Nicolas Cage is one of Hollywood’s most iconic actors, with his filmography including classics such as Face/Off, Con Air, Gone in 60 Seconds, and more recent movies like The Unbearable Weight of Massive Talent. However, we can’t forget a certain feature from 2004...
National Treasure may not be on everyone’s top five list of Nic Cage films, but it probably should be. It’s a downright wacky adventure with a bit of American history added in, which sounds a little dull perhaps, but it’s anything but.
The feature follows Ben Gates (Cage), full name Benjamin Franklin Gates, a treasure hunter who, since he was a child, has had his eye on a lost treasure that could change the course of the future.
As he grows older, Ben gets the incredible opportunity to find The Charlotte, a long-lost ship that he’s sure lies in the middle of a frozen tundra, which contains either the treasure he’s been searching for, or yet another clue.
After a stretch of clues, Ben and his team, which includes Ian Howe (Sean Bean) and Riley Poole (Justin Bartha), discover that the ship is simply going to point them in yet another direction. While Ian is disappointed, Ben only sees more adventure to be had.
Ian, tired of Ben’s wild goose chase, threatens to kill him and Riley if Ben doesn’t give up the information he needs. After Ben and Riley escape, the two embark on their own adventure to prevent Ian from finding the treasure first.
However, much to Riley’s dismay, Ben realises that Ian will attempt to steal the Declaration of Independence in order to find the treasure, as there is an undiscovered map on the back.
Ben sees that the only way to stop Ian from taking the Declaration, is for him and Riley to steal it first, paving way for the iconic line “I’m gonna steal the Declaration of Independence", spoken by Cage.
So, now Ben and Riley, joined by a surprise tag-along, must steal one of history’s most significant documents in order to save it, as well as the treasure it will lead to.
National Treasure is a fun and rather exciting movie, as Cage leads the way to the past in order to save the future.
Cage was definitely the right choice to play Ben, as the character is somewhat egotistical, but not in a horrible way; he simply knows he’s the smartest guy in the room, which creates some hilarious exchanges between him and Riley.
A lot of the comedic aspect comes from Ben’s sense of authority almost, and his dry humour when it comes to knowing all the answers. Plus, he and Riley have a great rapport that sees little exchanges and lines that definitely cause a laugh or two.
It is also somewhat hilarious to see Ben always know the answer, and watch him take the lead on everything as he answers without thinking or letting anyone else take a shot.

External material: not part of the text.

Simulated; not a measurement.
{"formula": "MgGeO3", "space_group": "C2/c", "property": "point defect", "of": {"defect": "Ge on Mg's site", "site": ["Mg", "4e", 0, 0.0926, 0.25]}, "method": {"name": "r²SCAN supercell at one k-point, searched from several starting structures in PBEsol, corrected for its size, and set against HSE06's band edges", "program": "VASP 6.6.1, with our DFT code for the band edges and the permittivity, and pydefect 0.10.1 for the correction", "known_error": "This sort of defect wasn't checked systematically, but donors' levels deeper than 0.1 eV were 0.4 eV from measured ones on average, and anion vacancies' 0.6 eV; formation energies were 0.5 eV off for Schottky and Frenkel pairs, nearly all in halides, and a like calculation of neutral oxygen vacancies was 0.8 eV off."}, "notes": ["The remaining notes are on the crystal's structure and ground state.", "The gap in r²SCAN is typically 20 to 30% too narrow, by our tests."], "caution": "Some of these results are doubtful; see the notes after them.", "structure": {"cell": {"a": 9.604, "b": 8.931, "c": 5.163, "beta": 100.84}, "sites": [["Mg", "4e", 0, 0.0926, 0.25], ["Mg", "4e", 0, 0.7305, 0.25], ["Ge", "8f", 0.1997, 0.4052, 0.29], ["O", "8f", 0.116, 0.0904, 0.6309], ["O", "8f", 0.1172, 0.2566, 0.1182], ["O", "8f", 0.1389, 0.4302, 0.5981]], "relaxed_in": "r²SCAN", "starting_structure": "a measured one from the Crystallography Open Database"}, "values": {"host_band_gap_eV": 4.59, "stable_charges": [2, 0], "further_charges_may_be_stable": true, "transition_levels": [{"charges": "+2/0", "above_valence_band_eV": 3.36, "below_conduction_band_eV": 1.23}], "formation_energy_with_fermi_level_at_valence_band_top_eV": {"+2": -4.47, "+1": -0.98, "0": 2.25}, "formation_energy_with_fermi_level_in_mid_gap_eV": 0.12, "growth_for_these_energies": {"favours_the_defect": "most", "chemical_potentials_from_elements_at_0_K_eV": {"Ge": 0.0, "Mg": -3.58}, "in_equilibrium_with": ["elemental Ge", "solid GeO₂ from the Materials Project"]}, "opposite_growth": {"chemical_potentials_from_elements_at_0_K_eV": {"Ge": -3.34, "Mg": -5.12}, "in_equilibrium_with": ["O₂ gas at 1000 K and 1 bar", "solid Mg₂GeO₄ from the Materials Project"], "adds_to_formation_energy_eV": 1.8}, "capture_of_a_carrier": {"charge_before": 0, "captures": "hole", "zero_phonon_line_eV": 3.23, "relaxation_energy_eV": 1.2, "mean_phonon_energy_meV": 64, "huang_rhys_factor": 18.8, "classical_barrier_to_nonradiative_capture_eV": 0.86, "emission_peak_if_radiative_eV": 2.03, "emission_width_at_300_K_eV": 0.71}}, "ground_state": {"method": "r²SCAN", "program": "our DFT code", "energy_above_hull_meV_per_atom": 0, "magnetic_order": "none"}, "notes_on_the_results": {"notes": ["Charges from +2 to 0 were calculated, in a supercell of 80 atoms whose images lie 10.0 Å apart. There, at one mean-value k-point, away from Γ, VASP relaxed ten defect structures with PBEsol, and then, with r²SCAN, the best at each charge that the defect held. A relaxation stops, often at its first step in the second functional, once it is predicted to gain under 4 meV more in the first or 8 meV in the second, and that gain is counted. One that runs out of steps may have up to 50 meV left. The size correction (after Kumagai and Oba) uses a static permittivity of 7.5 to 9.0 by axis. Of two sites it is on the one that is lowest at a charge of +2, by 0.60 eV in PBEsol. Its other charges were started only there, and on another site its levels may differ.", "Aligned by the mean electrostatic potential, HSE06's valence-band top lies 0.84 eV below r²SCAN's, and its conduction-band bottom 0.30 eV above r²SCAN's, whose gap is 3.45 eV with the supercell's settings. Unless it is said below, a deep level stays put while those edges move, so its depth changes by that edge's shift.", "The level (+2/0) takes more than one electron at once (negative U), and there the charge +1 lies 0.13 eV higher.", "At a charge of +2, it has 6 O at 1.90 to 1.97 Å, where Mg had 6 O at 2.04 to 2.13 Å. At a charge of 0, it has 6 O at 2.06 to 2.41 Å, where Mg had 6 O at 2.04 to 2.13 Å.", "At a charge of 0 the defect can capture a hole from the valence-band top, which frees 3.23 eV. The atoms then move, by 2.6 amu^½ Å in mass-weighted distance, and give 1.20 eV to phonons, so the emission peaks at 2.03 eV. Of that relaxation, 0.35 eV is the correction for the cell's size, mostly for the ions' polarisation beyond it. The motion and its forces are only those within the cell. By the forces that set off that motion, the phonons' mean energy is 64 meV, and so the Huang–Rhys factor is 19. That makes the band 0.65 eV wide at half its height in the cold, and 0.71 eV at 300 K. The two states' parabolas cross 0.86 eV up, which is the classical barrier to capture without light. Any error in HSE06's gap passes into these energies. This capture is at the level (+1/0), 3.23 eV above the valence-band top and 1.36 eV below the conduction-band bottom. That isn't among the levels above, since the state at a charge of +1 misses being stable by 0.13 eV where it comes nearest. In that state, with one unpaired electron and 34% of the atoms' spin on one Ge, it has 6 O at 1.95 to 2.10 Å, where Mg had 6 O at 2.04 to 2.13 Å. Stiff modes rule the phonons' mean energy, so the Huang–Rhys factor is a lower bound. The hole is taken from its band's edge, though by this method it first traps itself in this crystal, by 0.70 eV, which would lower the zero-phonon line by as much. In our tests in GaN, this method's emission peaks were 0.15 to 0.9 eV too low.", "No run was made at a negative charge, since the search stops where PBEsol shows no level of the defect's own for more electrons, so such a state isn't ruled out.", "O₂ is taken as no richer than at 1000 K and 1 bar, and all else is at 0 K. With the Fermi level less than 2.24 eV above the valence-band top its energy is below zero, so it would form until it had pushed the Fermi level back.", "Only the nearest neighbours are listed, so longer bonds may be left out. HSE06 often makes so wide a gap too narrow, by a few tenths of an eV or, in the widest, by over 2 eV, so levels may lie further from one edge or both than is given, and one just inside the true gap may be missed. The edges' error also passes into the formation energies of charged states, and of those with a shallow or localised carrier."]}, "run_times": {"this_property": ["Our DFT code, r²SCAN single point (20 atoms, 48 k-points): 9 s on 4 vCPUs (AMD EPYC).", "Our DFT code, HSE06 single point with band energies (20 atoms, 30 k-points, bands at 1 k-point): 48 s on 16 vCPUs (AMD EPYC).", "Our DFT code, r²SCAN single point with band energies (20 atoms, 90 k-points, bands at 4 k-points): 15 s on 4 vCPUs (AMD EPYC).", "Our DFT code, r²SCAN DFPT Γ-point phonons, permittivity and Born charges with their ground state (20 atoms, 48 k-points, further k-points of its own for the field's response): 42 s on 16 vCPUs (AMD EPYC).", "pydefect, finite-size charge corrections, 9 runs: 2 to 4 s each on 4 vCPUs (Intel Xeon), summing to 24 s.", "Its runs, timed or not, include those on the perfect crystal, and any on an element, but not those behind its hull of competing phases."]}}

It may come across as slightly obnoxious, but it’s still funny to watch Riley roll his eyes at Ben in almost every scene, and Abigail Chase (Diane Kruger), who works at the museum where the Declaration was stolen (and who has joined the duo on their mission), smirk at his comments.
As well as Cage and Bartha’s brilliant relationship within the movie, the narrative is what really lets them shine.
The plot is somewhat complex, but has a clear path and some surprises along the way. Each clue that Ben and his friends find might be the last, but it seems to be going on forever, causing Riley, who has been with Ben for years, to become slightly disheartened.
Despite each clue leading somewhere, it also seems like the team come to multiple dead ends. That is, until Ben sees something no one else does.
While each clue reveals itself, Ben gives a little bit of history on them, which is genuinely interesting. These scenes become humorous more often than not, when Riley chimes in with something Ben already knows.
As well as missing treasure, multiple clues, and a threesome all invested in the same goal, Ben must find a way to beat Ian to the punch, as he is following the trio closely.
National Treasure combines a bit of history, a great cast lead by Cage, and a ticking timebomb scenario that amps up the thrills; it’s a must-see, for sure.
It is also perfectly paced, as within perhaps 45 minutes into the two-hour film the chase is already on. We know the base of the plot rather quickly, letting the action and suspense take the lead.
Everything is explained to the audience in the form of Ben explaining to Abigail and Riley the importance of each clue and what it is, which is actually very interesting, and serves to move the plot further along.
National Treasure is worth a watch for Cage alone, but the easy-to-understand yet somewhat complex plot, the supporting cast, bits of history added in, as well as danger and a rush to the finish makes this a comedic, action-packed feature that should definitely be on your watch list; it’s a definite guilty pleasure.